The two cases above distinguish the orientation of the triangle $P_1P_2P_3$, and thus also the sign of the determinant. In the first case it is negative, in the second case it is positive. The line $P_1P_2$ has the equation $$ \frac{y-Y_1}{Y_3-Y_1} = \frac{x-X_1}{X_3-X_1}\ , $$ i.e. $$ y = Y_1 +(x-X_1)\cdot\frac {Y_3-Y_1}{X_3-X_1} $$ so $$ Y^* = Y_1 +(X_2-X_1)\cdot\frac {Y_3-Y_1}{X_3-X_1}\ . $$ To have an easy situation, i will rescale to have $m=2$, so the final result has to be multiplied by $m^2/2^2$, and let $a$ be the difference between the rescaled $n$ an the rescaled $m=2$. The squares are then
and we have to compute the following integrals, $$ \begin{aligned} J &= \int_{(x_1,y_1)\in S_1}dx_1\;dy_1 \int_{(x_3,y_3)\in S_3}dx_3\;dy_3 \int_{-1}^1dx_2 \int_0^{y^*(x_1,y_1;x_3,y_3;x_2)} A\; dy_2\ , \\ &=\frac 89\int_{-(3+a)}^{-(1+a)}dx_1\int_{(1+a)}^{(3+a)}dx_3\cdot\frac{6x_1^2-9x_1x_3+6x_3^2+1}{x_3-x_1}\ , \\ &=\frac 89\int_{-(3+a)}^{-(1+a)}dx_1\int_{(1+a)}^{(3+a)}dx_3\cdot\frac{6(x_3-x_1)^2 +3x_1x_3+1}{x_3-x_1}\ , \\ &=\frac{128}3(a+2) \\ &\qquad\qquad+\frac 89\int_{-(3+a)}^{-(1+a)}dx_1\int_{(1+a)}^{(3+a)}dx_3\cdot\frac{3x_1x_3+1}{x_3-x_1}\ , \\[3mm] J' &= \int_{(x_1,y_1)\in S_1}dx_1\;dy_1 \int_{(x_3,y_3)\in S_3}dx_3\;dy_3 \int_{-1}^1dx_2 \int_{y^*(x_1,y_1;x_3,y_3;x_2)}^2 A\; dy_2 \\ &=-\frac 89\int_{-(3+a)}^{-(1+a)}dx_1\int_{(1+a)}^{(3+a)}dx_3\cdot\frac{6x_1^2-9x_1x_3+6x_3^2+1}{x_3-x_1} \ , \end{aligned} $$ then build the average area as $J-J'=2J$, and have to divide with $2^6$, so that we indeed use a probability measure, which leads to the answer $$\color{blue}{\frac 1{2^6}\cdot 2J}\ .$$
Later EDIT: Above, the factor $1/2^6$ was inserted after joriki's comment.

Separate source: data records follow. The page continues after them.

Q: What does ML-HSE06 + SOC give for the AlAs0.125Sb0.875/In0.25Ga0.75Sb heterojunction, strained to InP (110) (remark: this method failed a lab check)?
A: The conduction band lineup (In0.25Ga0.75Sb measured from AlAs0.125Sb0.875) is -0.16 eV.

Q: What does ML-r²SCAN give for CaSi on amorphous SiO2 (remark: a learned potential made the glass; this method failed a lab check)?
A: The eWF is 3.01 eV.

Q: What does ML-r2SCANh give for KGdHfO4 (Cmcm, No. 63)?
A: The enthalpy of formation is -3.36 eV/atom.

Q: What does ML-r2SCAN+rVV10 give for R-3c Al2O3 (11-23) deposited on Pm-3m Ti3InN (100) (remark: this method failed a lab check)?
A: The ideal work of separation is 2.69 J/m^2.

Task: estimate the ML model of the study of adsorption in HSE06+D4 (starting from r2SCAN's structures) result for the (10-1) facet of TiP7 (P2, No. 3).
Answer: F adsorption energy (HSE06+D4) -0.85 eV

Q: What does ML-r²SCAN give for ordered MgSr0.5Ca2.5 (P-3m1, No. 164)?
A: The plasma frequency is 3.21 eV.

Task: estimate the ML-r²SCAN result for KLi3Cu2As2 (Pm, No. 6).
Answer: effective mass of holes 0.52 m₀

Task: estimate the ML-r²SCAN result for Mg8Zn2AgSb3 (Cmmm, No. 65).
Answer: enthalpy of formation -0.24 eV/atom

Task: estimate the ML model of a dielectric-dependent hybrid + SOC result for the NaTa0.25Sb0.75O3/NaNbO3 heterojunction, strained to SrTiO3 (001) (remark: this method failed a lab check).
Answer: conduction band lineup (NaNbO3 measured from NaTa0.25Sb0.75O3) -0.36 eV

Q: What does ML-r²SCAN give for the (010) facet of CsTh8Bi3Se12 (C2/m, No. 12)?
A: The WF is 3.53 eV.

Task: estimate the ML-r²SCAN result for Lu2HfO4Se (R-3m, No. 166).
Answer: effective mass of holes 0.77 m₀

Task: estimate the ML-r²SCAN result for K2YBiMo2W2O16 (P-1, No. 2).
Answer: shear elastic modulus 23.0 GPa

Q: What does ML-r²SCAN give for an amorphous SiO2/HfO2 gate stack with 10.9×10¹⁴ cations/cm² in its 50% La–50% Nb oxide dipole layer (remark: a learned potential made the glass; this method failed a lab check; the HfO2 is largely crystalline)?
A: The threshold voltage shift ΔV_th is -0.374 V.

Q: What does ML-r2SCAN+rVV10 with HSE06 band edges give for an I4/mcm Zr2Si (101)/Fm-3m CaO (100) Schottky contact (remark: this method failed a lab check)?
A: The barrier height Φ_Bn is 1.26 eV.

Task: estimate the ML-r²SCAN result for Ti3Te2RuRh18 (I4/mcm).
Answer: plasma frequency 3.79 eV

Task: estimate the ML-r²SCAN result for PbCa2F6 (P-31m, No. 162).
Answer: bulk modulus 66 GPa

Task: estimate the ML-r2SCAN+rVV10 result for Cs8K7TlS8 (F-43m, No. 216) (remark: without LO-TO splitting).
Answer: top zone-centre optical mode 210 cm⁻¹

Task: estimate the ML-r2SCAN+rVV10 with HSE06 band edges result for the Pd (110)–1L arsenene interface (remark: this method failed a lab check).
Answer: barrier height Φ_Bn 0.98 eV

Q: What does ML-r²SCAN give for Y4Ga2O (P21/m, No. 11)?
A: The predicted band gap is 0.00 eV.

Q: What does ML-r²SCAN give for Fe5AlSi4 (P-3, No. 147)?
A: The shear elastic modulus is 137 GPa.

Task: estimate the ML-r²SCAN result for one indium and one manganese atom with their lattice sites swapped in MnIn (I41md, No. 109) (charge: 0).
Answer: energy cost of swapping two nearby atoms 0.72 eV

Q: What does ML-r2SCAN+rVV10 give for Sr2MgTeO6 (I-4, No. 82)?
A: The average lattice thermal conductivity κ_L at 300 K without isotope scattering (Boltzmann transport equation, r2SCAN) is 2.44 W/(m·K).

Q: What does ML-HSE06 give for an Al_Se center in CsMgScSe2S (P21, No. 4) (remark: further charges may be stable)?
A: The (-1/0) defect level above the top of the valence band is 2.17 eV.

Q: What does ML-r2SCAN+rVV10 give for Pnma YF3(101) on R-3m PtCoO2(0001) (remark: this method failed a lab check)?
A: The ideal work of separation is 1.81 J/m^2.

(We have as expected $J'=-J$ also because of the obvious symmetry w.r.t. horizontal line through the center of the squares $S_1, S_2,S_3$, which brings the domain of integration for $J$ in the one for $J'$ and viceversa.)
Since $A$ is a polynomial with involved monomials of the shape $x_jy_k$, and the only involved denominator in the condition for $y^*$ is $(x_3-x_1)$, we have integrated first against the other variables, and the computation is a routine exercise, left here on the hands of a computer... (Sage code appended.)
It remains to compute (twice) $J$. The part in the last integral with $(3x_1x_3+1)/(x_3-x_1)$ leads to logarithmic terms, it does not have a beautiful expression, so instead of typing it, i will delegate the answer to the CAS below. I consider here the mathematical part finished.
$\square$
Promised sage code:
var('x1,y1,x2,y2,x3,y3,a')
assume(a>0)
J_13 = integral( integral( integral( integral(
matrix(3, 3, [1, x1, y1, 1, x2, y2, 1, x3, y3]).det(),
y2, 0, y1 + (x2-x1) * (y3-y1)/(x3-x1) ),
y1, 0, 2),
y3, 0, 2),
x2, -1, 1)
JJ_13 = integral( integral( integral( integral(
matrix(3, 3, [1, x1, y1, 1, x2, y2, 1, x3, y3]).det(),
y2, y1 + (x2-x1) * (y3-y1)/(x3-x1), 2 ),
y1, 0, 2),
y3, 0, 2),
x2, -1, 1)
print( J_13.factor() )
print( JJ_13.factor() )
The last two prints deliver
-8/9*(6*x1^2 - 9*x1*x3 + 6*x3^2 + 1)/(x1 - x3)
8/9*(6*x1^2 - 9*x1*x3 + 6*x3^2 + 1)/(x1 - x3)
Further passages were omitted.